**Problem to solve**:
Does each statement agree with the Hologres text below? Say yes or no and quote the exact words that settle it.
1. DataStream connectors can read and write data when Flink SQL can't meet your business needs.
2. The example uses vvr-6.0-flink-1.15.
3. The uber JAR package is for both local debugging and online deployment.

Fully managed Flink DataStream deployments - Hologres - Alibaba Cloud Documentation Center

Hologres is highly compatible with fully managed Flink. In most cases, you can use Flink SQL to declare Hologres source tables, dimension tables, and result tables to express the data processing logic. In special business scenarios, if Flink SQL cannot meet your business requirements, you can use DataStream connectors to read and write data. This topic describes how to develop and debug a DataStream draft based on the Hologres connector. In this example, vvr-8.0.8-flink-1.17 is used.

Prerequisites

A Hologres instance is created, and a database is created for the Hologres instance. For more information, see Create a database.
A code development platform, such as IntelliJ IDEA, is installed for on-premises code debugging.

Step 1: Download the JAR packages on which the connector depends

When you use a DataStream connector to read data from and write data to Hologres, you must download the Hologres connector to connect to fully managed Flink. For more information about the versions of the Hologres connector, see Hologres DataStream connectors.

You must download the following JAR packages:
- ververica-connector-hologres-1.17-vvr-8.0.8.jar: This JAR package is used for local debugging.
- ververica-connector-hologres-1.17-vvr-8.0.8-uber.jar: This JAR package is used for local debugging and online deployment.
  Note
  For Realtime Compute for Apache Flink that uses vvr-6.0-flink-1.15 or later, you must use the uber JAR file of a specific version of the connector when you use a connector to debug a deployment in an on-premises environment. For more information, see Run or debug a Flink deployment that includes a connector in an on-premises environment.

**Excerpted data**:
{"formula": "C₂₂H₂₈I₂N₄O₂PtS₂", "sg": "P1̄, triclinic", "xc": "r2SCAN+rVV10", "quadrupole coupling size (S) [MHz]": 30.9, "highest NQR line (S) [MHz]": 15.8, "field gradient Vzz (I) [×10²¹ V/m²]": 67.8, "field gradient's asymmetry (I)": 0.20, "quadrupole coupling size (I) [MHz]": 1127, "highest NQR line (I) [MHz]": 336}
{"formula": "FrLiMgS₂", "sg": "I4̄m2, tetragonal", "xc": "r2SCAN+rVV10", "quadrupole coupling size (S) [MHz]": 4.36, "highest NQR line (S) [MHz]": 2.30}
{"formula": "matlockite-type calcium fluoride bromide", "xc": "r2SCAN+rVV10", "quadrupole coupling size (Br) [MHz]": 47.5, "highest NQR line (Br) [MHz]": 23.8, "field gradient Vzz (F) [×10²¹ V/m²]": 0.63, "field gradient's asymmetry (F)": 0.00}
{"formula": "Nb₂O₆Sc", "sg": "P2₁/c, monoclinic", "xc": "r2SCAN meta-GGA", "quadrupole coupling size (Nb) [MHz]": 22.5, "highest NQR line (Nb) [MHz]": 3.70}
{"formula": "CuInMg₂", "sg": "Amm2, orthorhombic", "xc": "r2SCAN meta-GGA", "quadrupole coupling size (In) [MHz]": 256, "highest NQR line (In) [MHz]": 42.4}
{"formula": "BaO₆Sr₂W", "sg": "P2₁/c, monoclinic", "xc": "r2SCAN meta-GGA", "quadrupole coupling size (Sr) [MHz]": 48.7, "highest NQR line (Sr) [MHz]": 7.58, "field gradient Vzz (W) [×10²¹ V/m²]": -6.98, "field gradient's asymmetry (W)": 0.93}
{"formula": "K4Au2BiAs", "sg": "Amm2", "xc": "r2SCAN+rVV10", "quadrupole coupling size (As) [MHz]": 76.9, "highest NQR line (As) [MHz]": 38.8}
{"formula": "MgInGa4", "sg": "Immm", "xc": "r2SCAN meta-GGA", "quadrupole coupling size (In) [MHz]": 181, "highest NQR line (In) [MHz]": 29.6, "field gradient Vzz (Ga) [×10²¹ V/m²]": 5.50, "field gradient's asymmetry (Ga)": 0.84, "quadrupole coupling size (Ga) [MHz]": 22.7, "highest NQR line (Ga) [MHz]": 12.6}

**Response area**:
1. Yes: "if Flink SQL cannot meet your business requirements, you can use DataStream connectors to read and write data."
2. No: "In this example, vvr-8.0.8-flink-1.17 is used."
3. Yes: "ververica-connector-hologres-1.17-vvr-8.0.8-uber.jar: This JAR package is used for local debugging and online deployment."